My son Brendan cried his first day of school. Even Mrs. Phillips, a kind, soft-spoken master of the six-year-old mind, could not coax him to a seat. His eyes streamed, his nose ran and he clung to me like a snail on a strawberry. I plucked him off and escaped.
It wasn't that Brendan didn't like school. He just didn't like being apart from me. We'd had some good times, he and I, in those preschool years. We played at the pool. We skated on quiet morning ice. We sampled half the treat tray at weekly neighborhood coffee parties. Now in Grade 1, Brendan was faced with five hours of wondering what I was doing with my day.

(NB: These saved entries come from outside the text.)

Computed values

| crystal | space group | case | functional | remark | surface formation energy [J m-2] |
|---|---|---|---|---|---|
| CrB-type GeY | - | (1 1 0) facet, 3.9 Å slab | r2SCAN+D3(BJ) | - | 1.84 |
| ordered Sr0.5Ca0.5TiO3 | I-42m | (1 0 0) facet, 10.8 Å slab | GGA-PBEsol | - | 1.03 |
| BiMnSe3 | P2_1/m | (0 1 0) facet, 3.6 Å slab | r²SCAN | doubtful: it includes the strain energy of another functional's geometry | 0.18 |
| AuPd8Sn6 | R-3 | (11-20) facet, 7.8 Å slab | r²SCAN | doubtful: it includes the strain energy of another functional's geometry | 1.13 |
| Zr3O | P6322 | (11-20) surface, 11.2 Å film | HSE | doubtful: it includes the strain energy of another functional's geometry | 2.38 |
| AlAsO4 | Cmmm | (100) surface, 12.0 Å film | r²SCAN | - | 2.53 |
| Ba4Cl4Si | C2/m | (1 1 0) facet, 13.2 Å slab | WC | doubtful: it includes the strain energy of another functional's geometry | 0.43 |
| MgRu5Y6 | Immm | (0 0 1) facet, 21.6 Å slab | r²SCAN | - | 1.67 |
| F6Li2Sn | P4_2/mnm | (0 0 1) facet, 13.8 Å slab | GGA-PBEsol | - | 0.24 |
| FeHfMgSc | P4mm | (1 1 0) facet, 10.8 Å slab | PET-OMat-S (machine-learned potential) | - | 1.19 |
| ordered RuGe0.5Si0.5 | Fm-3m | (1 1 0) facet, 6.3 Å slab | r²SCAN | - | 1.51 |
| AsHgSbSr2 | Cmc2_1 | (0 1 0) facet, 16.7 Å slab | MACE-MPA-0 (machine-learned potential) | - | 0.57 |
| Pb3Se4Sn | P4/mmm | (1 1 0) facet, 15.1 Å slab | MACE-MPA-0 (machine-learned potential) | - | 0.17 |
| BiS2Sc | C2/c | (0 1 0) facet, 3.6 Å slab | r2SCAN+SOC | doubtful: it includes the strain energy of another functional's geometry | 0.48 |
| MgSnZr | P4/nmm | (1 0 0) facet, 10.2 Å slab | MACE-MPA-0 (machine-learned potential) | - | 1.04 |
| Ru5W | P-62m | (10-10) facet, 8.2 Å slab | MACE-MPA-0 (machine-learned potential) | - | 3.03 |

Task: estimate the PBEsol result for CoRu5Sn6 (C2/m).
Answer: minimum first-shell coordination distance d_min of Ru 2.622 angstrom and longest center-to-vertex distance in the Ru coordination polyhedron 2.868 angstrom

Q: What does r2SCAN give for Ge2Ni3Ru3Si2 (Cm, no. 8)?
A: The minimum first-shell coordination distance d_min of Ru is 2.392 angstrom and the longest center-to-vertex distance in the Ru coordination polyhedron is 3.227 angstrom.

Brendan always came home for lunch, the only one of his class not to eat at his desk. But once home, fed and hugged, a far-away look of longing would crease his gentle brow—he wanted to go back to school to play! So I walked him back, waited with him until he spotted someone he knew, then left. He told me once that he watched me until he couldn't see me anymore, so I always walked fast and never looked back.
One day when I took Brendan back after lunch, he spied a friend, kissed me goodbye, and scampered right off. I went, feeling pleased for him, celebrating his new independence, his entry into the first-grade social loop. Then—I didn't know why—I glanced back. And there he was. The playground buzzed all around him, kids everywhere, and he stood, his chin tucked close, his body held small, his face intent but not sad, blowing me kisses. So brave, so unashamed, so completely loving, Brendan was watching me go.
No book on mothering could have prepared me for that quick, raw glimpse into my child's soul. My mind leaped 15 years ahead to him packing boxes and his dog grown old and him saying, "Dry up, Mom. It's not like I'm leaving the country." In my mind I tore up the card every mother signs saying she'll let her child go when he's ready. I looked at my Brendan, his shirt tucked in, every button done up, his toes just turned in a bit, and I thought, "OK, you're six for me forever." With a smile I had to really dig for, I blew him a kiss, turned and walked away.
精美译文:
我儿子布兰登第一天上学哭了,甚至连那位在六岁儿童心目中和蔼可亲、声音柔和的菲利普斯老师也不能把他劝诱到座位上去。他泪流满面,鼻子抽搭着,紧紧抓住我,就象蜗牛附着在草莓上一样。我猛力地把他扯开,逃走了。